Breaking beats and giving thanks to the ladies in attendance from Icebox jewelers, Lily served up the polar-fresh “Party Line,” a yet-to-be-released staccato groove-bop stinger, before delivering her rapt rendition of Lykke Li’s pulsing dose of sonic nocturnal: “deep end.” Spotlights dimmed and neon strobed, in tandem with tempos, channeling far from the shallow and pacing for a deeper delve into the subtle substance of No Shame’s soul.
It was in such transitions where the sense of symphonic camaraderie felt most palpable, as if each chord progression, each instance of definitive harmony, each shared lyrical exchange, elevated the energy and bridged any rifts within the encompassing space. “Pushing Up Daisies,” “Three,” and “Everything to Feel Something” faded lingering facades, and raised a proverbial glass – mug, rather #whatupmuglife – to the overarching narrative of evolution. Lily’s fundamental development as a human being – a partner, a mother, one’s own best friend, conflicted comrade and worst critic – conveyed distinctly within the reminiscent trilogy, and found striking resonance throughout the show.
Songstress-as-Scene-Pop-oracle returned in full-effect on the self-prophesying wings of “The Fear.” Sometimes, you take a moment to mull for a split-second, metaphorical analogies (maybe not you-you, but the general potential “you;” well, I do, anyway, moving on); watching Lily Allen perform “The Fear,” live, in 2018, in cosmicpolitan neon 31st-century fly-girl gear is one of said moments; Lily as Motherboard-of-the-MySpace Generation is one of said metaphorical analogies. We’re all just kids on this cosmic playground of life, some of us kids happen to have kids, Lily is one of said kids; significant elements of her tracklist also happened to have clearly defined culture in the then-future-now-present digital age of *gestures broadly at immediate hyperreality:* thus, the motherboard.
Started from the bottom, shot the fear, now settled in the castle, yet somehow still wondering how in the world we got here… “Higher,” with its ephemeral spoken-word inquisitions immersed in echoing reverb beneath muted percussion and layered acoustics, and the pure sapience of “Family Man”’s terminal reckoning, illuminated the salve in surrender. Surrender, not as an act of giving up, rather giving in to recognizing the crucible of matrimony when said course has met its season’s end. Onward through the unpredictable curves in said life’s roads, the It’s Not Me, It’s You duo “Who’d Have Known?” and “Not Fair,” nestled aptly as a fitting capstone to the set and compliment to the Southern ambiance, balancing the tone for an escalating encore trifecta.
Fresh off the Mercury Prize stage, “Apples” captured the crowd in its humble strength; the steady linger of an unassuming ebb-and-flow tandem between melody and memoir of gravitational revelation. Said apple then dropped into the bombastic flair of an undeniable can’t-hang-with-the-cool-gang crowd-favorite, No Shame’s lead single, “Trigger Bang.” Pop scribe prophecy returned to the setlist once more with the funny-because-it’s-true-(again)-funnier-if-it-weren’t-but-it’s-all-cycles-and-seasons-in-the-political-panopticon anthem, “Fxxk You.” The South rose against its own stereotype to close out the show in panoramic unison, amplifying Lily’s lyrical opposition to incumbent establishment with resounding fervor in a most-apropos finale.
━━━━━━━━
■ **REQUIRED ACTION**: According to the Lily Allen concert review, which song is No Shame's lead single?
━━━━━━━━
Calculated properties

| formula | symmetry | functional | remark | result |
|---|---|---|---|---|
| LaLiO6Re2 | R3, no. 146 | HSE06 | - | largest atom-resolved magnetic moment 1.30 Bohr magnetons; magnetic polarization J 0.00 T; energy by which FM order is favored over the best competing order -363 meV per magnetic atom |
| Ba4O18Sn3Sr2Tc3 | P4/mbm, no. 127 | HSE06 | - | largest atom-resolved magnetic moment 1.64 Bohr magnetons; magnetic polarization J 0.00 T; energy by which FM order is favored over the best competing order -330 meV per magnetic atom |
| Rb5Li5CdMn4Se10 | Cm | r2SCAN+rVV10 | - | largest atom-resolved magnetic moment 4.18 Bohr magnetons; magnetic polarization J 0.00 T; energy by which FM order is favored over the best competing order -133 meV per magnetic atom |
| CuNa2O2 | Cmc2_1, no. 36 | HSE06 | the magnetic order is undecided | largest atom-resolved magnetic moment 0.68 Bohr magnetons; magnetic polarization J 0.19 T; energy by which FM order is favored over the best competing order 0.0 meV per magnetic atom |
| ErFe3N4 | Pmn2_1, no. 31 | r2SCAN | 4f moments left out | largest atom-resolved magnetic moment 3.12 Bohr magnetons; magnetic polarization J 0.00 T; abs(P(EF)) 0.00 % |
| CFe3Mn | Pm-3m, no. 221 | r2SCAN | - | largest atom-resolved magnetic moment 3.79 Bohr magnetons; magnetic polarization J 2.35 T; abs(P(EF)) 75 %; energy by which FM order is favored over the best competing order 25 meV per magnetic atom |
| Ba3K2Nb2O13Re2 | C2/m, no. 12 | r2SCAN | - | largest atom-resolved magnetic moment 1.13 Bohr magnetons; magnetic polarization J 0.00 T; energy by which FM order is favored over the best competing order -41 meV per magnetic atom |
| BiVO3 | P21/c | r2SCAN+U | - | largest atom-resolved magnetic moment 1.53 Bohr magnetons; energy by which FM order is favored over the best competing order -2 meV per magnetic atom |
| LaCmAu2 | P6_3/mmc, no. 194 | r2SCAN | the magnetic order is undecided | largest atom-resolved magnetic moment 6.90 Bohr magnetons; magnetic polarization J 0.00 T; abs(P(EF)) 0.00 %; energy by which FM order is favored over the best competing order -3 meV per magnetic atom |
| Sn3VO5 | Pmmn | r2SCAN+U+rVV10 | the magnetic order is undecided | largest atom-resolved magnetic moment 0.71 Bohr magnetons; magnetic polarization J 0.00 T; energy by which FM order is favored over the best competing order 0.0 meV per magnetic atom |
| CrGeTi | P-62m, no. 189 | PBEsol | - | largest atom-resolved magnetic moment 1.19 Bohr magnetons; magnetic polarization J 0.31 T; abs(P(EF)) 72 %; energy by which FM order is favored over the best competing order 29 meV per magnetic atom |
| Cu2Hg2O5Sn | C2/c, no. 15 | r2SCAN+rVV10 | - | largest atom-resolved magnetic moment 0.61 Bohr magnetons; magnetic polarization J 0.00 T; energy by which FM order is favored over the best competing order -37 meV per magnetic atom |
| Zr2Mn3Si | P63/mmc | r2SCAN | the magnetic order is undecided | largest atom-resolved magnetic moment 3.25 Bohr magnetons; magnetic polarization J 0.00 T; abs(P(EF)) 0.00 %; energy by which FM order is favored over the best competing order -46 meV per magnetic atom |
| Co3Cu2O4 | Pc, no. 7 | r2SCAN+U | - | largest atom-resolved magnetic moment 2.45 Bohr magnetons; magnetic polarization J 0.00 T; energy by which FM order is favored over the best competing order -61 meV per magnetic atom |
| Co2PtSb | I-4m2, no. 119 | r2SCAN | - | largest atom-resolved magnetic moment 1.73 Bohr magnetons; magnetic polarization J 0.63 T; abs(P(EF)) 17 %; energy by which FM order is favored over the best competing order 33.7 meV per magnetic atom |
| LaNi3O12Tc4 | Im-3, no. 204 | r2SCAN | - | largest atom-resolved magnetic moment 1.51 Bohr magnetons; magnetic polarization J 0.00 T; abs(P(EF)) 0.00 % |
| CrRhV4 | P4_2/mmc, no. 131 | r2SCAN | - | largest atom-resolved magnetic moment 1.67 Bohr magnetons; magnetic polarization J 0.08 T; abs(P(EF)) 19 %; energy by which FM order is favored over the best competing order 9 meV per magnetic atom |
| F7MoSe | P-3m1, no. 164 | r2SCAN+U+rVV10 | the magnetic order is undecided | largest atom-resolved magnetic moment 0.11 Bohr magnetons; magnetic polarization J 0.01 T; abs(P(EF)) 60 % |
| AsLa4O2 | C2/m, no. 12 | r2SCAN+rVV10 | - | largest atom-resolved magnetic moment 0.08 Bohr magnetons; magnetic polarization J 0.02 T; abs(P(EF)) 9 % |
| CCa3Mn | Pmmm, no. 47 | r2SCAN | - | largest atom-resolved magnetic moment 2.91 Bohr magnetons; magnetic polarization J 0.00 T; abs(P(EF)) 0.00 %; energy by which FM order is favored over the best competing order -74 meV per magnetic atom |
| Mn5Al2Si3 | P4/nmm | r2SCAN | - | largest atom-resolved magnetic moment 3.81 Bohr magnetons; magnetic polarization J 0.00 T; abs(P(EF)) 2 %; energy by which FM order is favored over the best competing order -30 meV per magnetic atom |
| MgMn2P4Rh2 | P2_1/m, no. 11 | r2SCAN+rVV10 | - | largest atom-resolved magnetic moment 3.79 Bohr magnetons; magnetic polarization J 0.27 T; abs(P(EF)) 17 %; energy by which FM order is favored over the best competing order -42 meV per magnetic atom |
| CHfV2 | I4/mmm, no. 139 | r2SCAN | - | largest atom-resolved magnetic moment 0.81 Bohr magnetons; magnetic polarization J 0.00 T; abs(P(EF)) 0.00 %; energy by which FM order is favored over the best competing order -34 meV per magnetic atom |
| FeN4Sr3Y | P2_1/m, no. 11 | r2SCAN | - | largest atom-resolved magnetic moment 2.18 Bohr magnetons; magnetic polarization J 0.00 T; energy by which FM order is favored over the best competing order -15 meV per magnetic atom |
━━━━━━━━
■ **RESPONSE FOR THIS EXERCISE**: "Trigger Bang"